[Cosmo-dev] Thoughts on sharing
Brian Moseley
bcm at osafoundation.org
Tue Jul 11 07:57:15 PDT 2006
On 7/10/06, Charles Mattair <cmattair at simdeskcorp.com> wrote:
> Actually, in looking at the problem a little longer, this is less a
> CalDAV problem than a WebDAV one.
right, this problem is much bigger than calendars.
the basic approach is to just give access to your content to people
whom your server can authoritatively identify by credential
presentation. you can control access to specific pieces of content
through standard mechanism such as acls.
you can open the content up to everybody else by having the server
look for a token or ticket in the content request. if the ticket is
presented, the user's identify is presumed to have been validated out
of band by the person who granted the ticket on the content in the
first place. but of course that's a much weaker form of security.

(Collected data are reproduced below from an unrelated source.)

La$_{5}$V$_{3}$O$_{7}$Se$_{6}$ in Pmmn, orthorhombic was studied in DFT-r2SCAN, where its V–O nearest-neighbor distance equals 1.81 Å, its La–O nearest-neighbor distance equals 2.36 Å and its V–Se nearest-neighbor distance equals 2.53 Å.
Within DFT-r2SCAN, Sc$_{2}$Ti$_{4}$N$_{3}$S$_{3}$ in C2/c, monoclinic is found to have a Ti–N nearest-neighbor distance of 2.13 Å, a Sc–N nearest-neighbor distance of 2.21 Å and a Ti–S nearest-neighbor distance of 2.55 Å.
TiGeSi in C2/c was studied in DFT-r2SCAN, where its minimum Si–Si interatomic distance equals 2.56 Å and its Ti–Ge nearest-neighbor distance equals 2.58 Å.
Within DFT-r2SCAN, Ca$_{2}$NiZn$_{7}$ in P$\bar{4}$m2, tetragonal is found to have a Ni–Zn nearest-neighbor distance of 2.46 Å, a minimum Zn–Zn interatomic distance of 2.46 Å and a Ca–Zn nearest-neighbor distance of 3.11 Å.
Ti$_{3}$Pd$_{4}$Au$_{2}$ in P$\bar{1}$, triclinic was studied in DFT-r2SCAN, where its Ti–Pd nearest-neighbor distance equals 2.65 Å and its Ti–Au nearest-neighbor distance equals 2.75 Å.
Zr$_{4}$FePt in P4/mcc, tetragonal was studied in DFT-r2SCAN, where its minimum Fe–Fe interatomic distance equals 2.74 Å, its minimum Pt–Pt interatomic distance equals 2.74 Å and its Zr–Fe nearest-neighbor distance equals 2.76 Å.
Sc2Ir3Si in R-3m was studied in DFT-r2SCAN, where its Ir–Si nearest-neighbor distance equals 2.45 Å and its Sc–Ir nearest-neighbor distance equals 2.82 Å.
Y$_{2}$PdAl in P4/mmm, tetragonal was studied in DFT-r2SCAN, where its Y–Pd nearest-neighbor distance equals 3.03 Å and its Y–Al nearest-neighbor distance equals 3.13 Å.
Within r2SCAN+U, YFe$_{2}$O$_{4}$ in P$\bar{1}$, triclinic is found to have a Fe–O nearest-neighbor distance of 1.95 Å and an Y–O nearest-neighbor distance of 2.24 Å.
Within DFT-r2SCAN, Ti$_{3}$Co$_{2}$Ni in P4/mmm, tetragonal is found to have a Ti–Co nearest-neighbor distance of 2.57 Å and a Ti–Ni nearest-neighbor distance of 2.59 Å.
Within DFT-r2SCAN, Ba$_{2}$MgZn in P4/mmm, tetragonal is found to have a Ba–Mg nearest-neighbor distance of 3.66 Å and a Ba–Zn nearest-neighbor distance of 3.66 Å.
CaNiIr in Imma, orthorhombic was studied in DFT-r2SCAN, where its minimum Ni–Ni interatomic distance equals 2.57 Å, its Ni–Ir nearest-neighbor distance equals 2.59 Å and its Ca–Ir nearest-neighbor distance equals 3.03 Å.
Within DFT-r2SCAN, TlScSiS4 in P21/m is found to have a Si–S nearest-neighbor distance of 2.10 Å, a Sc–S nearest-neighbor distance of 2.56 Å and a Tl–S nearest-neighbor distance of 3.07 Å.
Within r2SCAN+U, LaMnPoO$_{6}$ in C2/c, monoclinic is found to have a Mn–O nearest-neighbor distance of 1.94 Å, a Po–O nearest-neighbor distance of 2.00 Å and a La–O nearest-neighbor distance of 2.42 Å.
RbPbTmBr$_{6}$ in P312, trigonal was studied in r2SCAN+rVV10, where its Tm–Br nearest-neighbor distance equals 2.76 Å, its Pb–Br nearest-neighbor distance equals 3.01 Å and its Rb–Br nearest-neighbor distance equals 3.37 Å.
CsAlW$_{2}$O$_{8}$ (cesium aluminum tungstate) in P$\bar{3}$m1, trigonal was studied in DFT-r2SCAN, where its W–O nearest-neighbor distance equals 1.74 Å, its Al–O nearest-neighbor distance equals 1.89 Å and its Cs–O nearest-neighbor distance equals 3.30 Å.
Within DFT-r2SCAN, K$_{3}$PaNp$_{2}$O$_{9}$ in P$\bar{3}$m1, trigonal is found to have a Np–O nearest-neighbor distance of 2.14 Å, a Pa–O nearest-neighbor distance of 2.17 Å and a K–O nearest-neighbor distance of 3.02 Å.
Within r2SCAN+rVV10, Hg$_{3}$SeS in P2$_{1}$/m, monoclinic is found to have a Hg–S nearest-neighbor distance of 2.46 Å, a Hg–Se nearest-neighbor distance of 2.56 Å and a minimum Hg–Hg interatomic distance of 3.01 Å.
Within r2SCAN+rVV10, LiGdPo$_{2}$ in R$\bar{3}$m, rhombohedral is found to have a Li–Po nearest-neighbor distance of 3.10 Å and a Gd–Po nearest-neighbor distance of 3.18 Å.
Within DFT-r2SCAN, CsCo$_{2}$S$_{2}$ in I4/mmm, tetragonal is found to have a Co–S nearest-neighbor distance of 2.34 Å and a Cs–S nearest-neighbor distance of 3.51 Å.
C$_{6}$H$_{15}$Cl$_{2}$N in P$\bar{1}$, triclinic was studied in r2SCAN+rVV10, where its H–N nearest-neighbor distance equals 1.06 Å, its C–H nearest-neighbor distance equals 1.09 Å, its C–Cl nearest-neighbor distance equals 1.80 Å and its H–Cl nearest-neighbor distance equals 2.01 Å.
Within DFT-r2SCAN, Sm$_{3}$Co$_{2}$Ge$_{3}$ in Cmcm, orthorhombic is found to have a Co–Ge nearest-neighbor distance of 2.40 Å and a Sm–Ge nearest-neighbor distance of 2.97 Å.
Ba3Sr3As4P2 in P-62m was studied in r2SCAN+rVV10, where its minimum P–P interatomic distance equals 2.31 Å, its minimum As–As interatomic distance equals 2.49 Å, its Sr–As nearest-neighbor distance equals 3.18 Å and its Ba–P nearest-neighbor distance equals 3.20 Å.
Sr2Pt4Ge3As in P-4m2 was studied in DFT-r2SCAN, where its Pt–Ge nearest-neighbor distance equals 2.52 Å, its Pt–As nearest-neighbor distance equals 2.54 Å and its Sr–Ge nearest-neighbor distance equals 3.30 Å.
When TlPbI3 (thallium lead triiodide) [Cmcm, #63] (under +3% shear between [001] and [100]) is calculated with DFT-LDA, the directional harmonic mean hole mass ⟨1/mh*⟩⁻¹ is 0.766 m_e.
We ran RPBE on ordered In0.875Al0.125P0.75As0.25 [Pm, #6] and found that its directional harmonic mean hole mass ⟨1/mh*⟩⁻¹ is 0.169 m_e.
We ran PBE+D3(BJ) on ordered Mg0.8Zn0.2O [I4/m, #87] (remark: doubtful) and found that its directional harmonic mean hole mass ⟨1/mh*⟩⁻¹ is 2.343 m_e.
We ran r²SCAN on ordered InGa0.5Al0.5O3 [P-6m2, #187] and found that its directional harmonic mean hole mass ⟨1/mh*⟩⁻¹ is 1.892 m_e.
We ran revPBE+D3 on ordered Sn0.5Ge0.5O2 [P21/c, #14] ((001) plane strained biaxially by +1%, remaining dimensions unchanged) and found that its directional harmonic mean hole mass ⟨1/mh*⟩⁻¹ is 1.688 m_e.
When InScZnO4 [R3m, #160] is calculated with GGA-PBEsol, the directional harmonic mean hole mass ⟨1/mh*⟩⁻¹ is 1.814 m_e.
We ran GGA-PBE on Sc2LaAlO6 [R3, #146] and found that its directional harmonic mean hole mass ⟨1/mh*⟩⁻¹ is 2.194 m_e, its shear modulus (VRH average) is 63.95 GPa, its VRH-averaged elastic modulus E is 168.5 GPa, its elastic modulus C11 is 271.9 GPa and its elastic modulus C12 is 125.7 GPa.
When In3AlN4 [Pm] (-0.75% biaxial strain in the (100) plane) is calculated with optB88-vdW, the directional harmonic mean hole mass ⟨1/mh*⟩⁻¹ is 0.186 m_e.
We ran GLLB-SC on a sheet of In2Ga2SSe3 (-0.75% biaxial strain in its plane) (remark: doubtful) and found that its directional harmonic mean hole mass ⟨1/mh*⟩⁻¹ is 2.929 m_e.
We ran GGA-PBEsol on ordered Hf0.25Zr0.25Ti0.5O2 [Amm2, #38] (remark: doubtful) and found that its directional harmonic mean hole mass ⟨1/mh*⟩⁻¹ is 1.154 m_e.
When h-BN [P63/mmc] (-2% biaxial strain in the (0001) plane) is calculated with rev-vdW-DF2 (remark: doubtful), the directional harmonic mean hole mass ⟨1/mh*⟩⁻¹ is 1.129 m_e.
We ran PBEsol+D3 on Mg4Zn3O7 [R3m, #160] (pressurized to 4 GPa) and found that its directional harmonic mean hole mass ⟨1/mh*⟩⁻¹ is 1.216 m_e.
When ordered AlP0.75As0.25 [Amm2, #38] (-1.2% strain applied along the [010] axis) is calculated with GGA-PBEsol, the directional harmonic mean hole mass ⟨1/mh*⟩⁻¹ is 0.325 m_e, the E_strained − E_unstrained is 1.135 meV per atom and the uniaxial stress (tension positive) is -1.449 GPa.
When GeSi5 [Imm2, #44] is calculated with GGA-PBE, the directional harmonic mean hole mass ⟨1/mh*⟩⁻¹ is 0.201 m_e.
When a two-dimensional structure of MnI2 (manganous iodide) is calculated with MS2, the directional harmonic mean hole mass ⟨1/mh*⟩⁻¹ is 0.590 m_e and the max. atomic spin moment ms is 4.423 Bohr magnetons.
We ran revPBE on In5PS4Cl2 [Amm2, #38] and found that its directional harmonic mean hole mass ⟨1/mh*⟩⁻¹ is 0.479 m_e.
When CsYO2 [P63/mmc, #194] is calculated with GGA-PBEsol, the directional harmonic mean hole mass ⟨1/mh*⟩⁻¹ is 1.047 m_e.
When ScYAl2O6 [P-3m1, #164] ((11-20) biaxial strain, ε = -0.8%) is calculated with GGA-PBEsol, the directional harmonic mean hole mass ⟨1/mh*⟩⁻¹ is 1.134 m_e, the E_strained − E_unstrained is 1.385 meV per atom and the direction-averaged in-plane stress σip (positive for tension) is -2.409 GPa.
We ran BLYP on ordered In1.5Al0.5O3 [R3, #146] and found that its directional harmonic mean hole mass ⟨1/mh*⟩⁻¹ is 2.598 m_e.
When RbIF2 [R-3m, #166] is calculated with GGA-PBE, the directional harmonic mean hole mass ⟨1/mh*⟩⁻¹ is 2.053 m_e.
We ran WC on Nb2O5 (diniobium pentoxide) [Pbam, #55] (-0.5% strain applied along the [010] axis) and found that its directional harmonic mean hole mass ⟨1/mh*⟩⁻¹ is 4.029 m_e.
We ran revPBE on KNaH2S2 [Pm] and found that its directional harmonic mean hole mass ⟨1/mh*⟩⁻¹ is 1.103 m_e.
When ordered K1.5Rb0.5CrO4 [P-3m1, #164] is calculated with PBE+U (remark: doubtful), the directional harmonic mean hole mass ⟨1/mh*⟩⁻¹ is 4.739 m_e.
We ran DFT-LDA on Sr2HfPbO6 [I4/m, #87] (remark: doubtful) and found that its directional harmonic mean hole mass ⟨1/mh*⟩⁻¹ is 2.530 m_e.
We ran r²SCAN on ordered CdS0.6Se0.2Te0.2 [Imm2, #44] (remark: doubtful) and found that its directional harmonic mean hole mass ⟨1/mh*⟩⁻¹ is 0.324 m_e.
We ran r²SCAN on ordered SrHf0.5Zr0.5O3 [Amm2, #38] (remark: doubtful) and found that its directional harmonic mean hole mass ⟨1/mh*⟩⁻¹ is 1.476 m_e.
We ran r2SCAN+D3(BJ) on Bi2Sb2S3Te3 [R3m] (+1% biaxial strain in the (001) plane) and found that its directional harmonic mean hole mass ⟨1/mh*⟩⁻¹ is 0.493 m_e.
When ordered W0.75Mo0.25O3 [Amm2, #38] (-2% strain applied along the [100] axis) is calculated with GGA-PBEsol (remark: doubtful), the directional harmonic mean hole mass ⟨1/mh*⟩⁻¹ is 1.606 m_e.
We ran GGA-PBEsol on GeSi2O6 [C2/c, #15] (at the lattice parameters of SnSi2O6) (remark: doubtful) and found that its directional harmonic mean hole mass ⟨1/mh*⟩⁻¹ is 3.576 m_e.
When GaAlO3 [R3c] is calculated with r²SCAN, the directional harmonic mean hole mass ⟨1/mh*⟩⁻¹ is 1.496 m_e.
When CsCuS2 [Cmcm] is calculated with GGA-PBEsol, the directional harmonic mean hole mass ⟨1/mh*⟩⁻¹ is 2.256 m_e.
When ordered In0.5Sc0.5N [C2/m, #12] is calculated with GGA-PBEsol (remark: doubtful), the directional harmonic mean hole mass ⟨1/mh*⟩⁻¹ is 0.603 m_e.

one compromise is to delegate security decisions to an external
trusted service. this is similar to the ticket scenario in that the
content server gets a request with a token in it that asserts the
requestor has authenticated himself to the service that "owns" his
identity. the assertion is validated by the content server, tho, which
contacts the external service and presents the token for confirmation.
this also allows the content server to request any identity
information about the requestor that may be available. one
implementation of such a federated identity system is shibboleth.
here's a good article on the subject:
<http://www.educause.edu/apps/eq/eqm04/eqm0442.asp?bhcp=1>
eventually cosmo will support shibboleth and will track other identity
management work. having each content server be authoritative wrt
identity is a relic of an age that is rapidly passing us by.